Will New Carbon Composite Brackets Cut Boeing Dreamliner 787's Weight?

DN Staff

February 18, 2010

1 Min Read
Will New Carbon Composite Brackets Cut Boeing Dreamliner 787's Weight?

Two years ago, Boeing was in the news because fastener supplies were causing production problems for the new Dreamliner 787 aircraft.

Today, the news is much brighter for the Dreamliner and its fastener supply.  Aerospace fastener manufacturer Saturn Fasteners, an operation of Acument Global Technologies, announced it has received a 2009 Boeing Performance Excellence Award.  Saturn Fasteners has provided Boeing with custom assembly products for its aircraft programs since its founding in 1989. The company’s statement did not specify particular Boeing programs, such as the Dreamliner.
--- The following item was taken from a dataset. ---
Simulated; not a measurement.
{"formula": "BaAg2GeS4", "space_group": "I222", "property": "large polarons", "method": {"name": "r²SCAN, by Fröhlich's model and Feynman's solution of it, from the band masses, the Born charges and the vibrations at Γ", "program": "dft", "known_error": "In our tests on six simple semiconductors and halides, the electrons' coupling lay within 20% of the value that follows from measurements in five (listed by Devreese, arXiv:cond-mat/0004497) and was half of it in CuCl (whose measured phonon we took from memory), and holes, edges of d or f bands and compounds of Pb, Bi or Po weren't tested."}, "notes": ["Masses are in electron masses, at the polar phonons' energy from each band edge, and α is the Fröhlich coupling. The model leaves out short-range forces, which can trap a carrier whatever its α.", "Here k is in the reciprocal vectors of the cell that is given.", "The remaining notes are on the crystal's structure and ground state.", "r²SCAN puts Cu's and Ag's filled d levels too high, so such a compound's gap is typically 0.6 to 1.1 eV too narrow, and can close."], "caution": "Some of these results are doubtful; see the notes after them.", "structure": {"cell": {"a": 6.743, "b": 7.038, "c": 8.059}, "sites": [["Ag", "4i", 0, 0, 0.3063], ["Ba", "2b", 0.5, 0, 0], ["Ge", "2d", 0, 0.5, 0], ["S", "8k", 0.1896, 0.315, 0.1577]], "relaxed_in": "r²SCAN", "starting_structure": "a calculated one from the Open Quantum Materials Database"}, "values": {"electron_frohlich_coupling": 1.15, "electron_polaron_binding_meV": 26, "electron_polaron_mass_m_e": 0.34, "hole_frohlich_coupling": 1.5, "hole_polaron_binding_meV": 34, "hole_polaron_mass_m_e": 0.63, "mean_longitudinal_polar_phonon_meV": 22}, "ground_state": {"method": "r²SCAN", "program": "dft", "energy_above_hull_meV_per_atom": 0, "magnetic_order": "none"}, "notes_on_the_results": {"notes": ["ε∞ is 5.89 and ε₀ is 11.7, and 1/ε∞ − 1/ε₀, as a mean over directions, is 0.0838. The longitudinal polar modes that screen most lie between 10 and 50 meV. One mean stands for them only roughly.", "Electrons, at Γ: the conductivity mass is 0.27, and α uses ⟨√m⟩² = 0.28. Summed over the polar modes, α is 1.15, and with a mean phonon of 22 meV the length √(ħ/2mω) is 24.6 Å. The polaron is bound by 26.2 meV, and its mass is 0.34. Another valley at the zone-boundary point k = (0, 0, 1), 0.08 eV further from the gap, is left out.", "Holes, at the zone-boundary point k = (0, 0, 1): the conductivity mass is 0.47, and α uses ⟨√m⟩² = 0.48. Summed over the polar modes, α is 1.50, and with a mean phonon of 22 meV the length √(ħ/2mω) is 18.8 Å. The polaron is bound by 34.4 meV, and its mass is 0.63.", "With so narrow a calculated gap, ε∞ and a light band's mass can be far off, and the polarons' values with them."]}, "run_times": {"this_property": ["r²SCAN DFPT Γ-point phonons, permittivity and Born charges with their ground state (8 atoms, 5×5×5 k-mesh, further k-points of its own for the field's response): 88 s on 16 vCPUs (Intel Xeon).", "r²SCAN single point with band energies, 4 runs (8 atoms, 4×4×4 k-mesh): from 15 s (bands at 4 k-points) to 38 s (bands at 56 k-points) on 4 vCPUs (Intel Xeon), summing to 1.7 min.", "Together these used 30 vCPU-minutes."]}}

Another interesting assembly development comes from Greene, Tweed & Co., which makes net shape thermoplastic carbon-reinforced brackets for aircraft applications. The brackets cut weight up to 80 percent compared to the steel or aluminum brackets they replace. It is not clear which programs the new composite brackets will be used on, but the Dreamliner would certainly seem to be a candidate. Boeing is looking for ways to cut weight on the Dreamliner, which at last unoffical report was 8 percent above design weight. The extra weight results in part from extra strengthening required to solve potential delamination problems.  The problem takes cash out of Boeing’s pocket because the promised range of the 787 is cut by 10-15 percent. Boeing officials have said they are taking steps to reduce weight, but no specifics have been released yet. Potentially hundreds of the brackets could be used on a single aircraft. Greene, Tweed installed one ProFusion press last year, and is installing two more this year.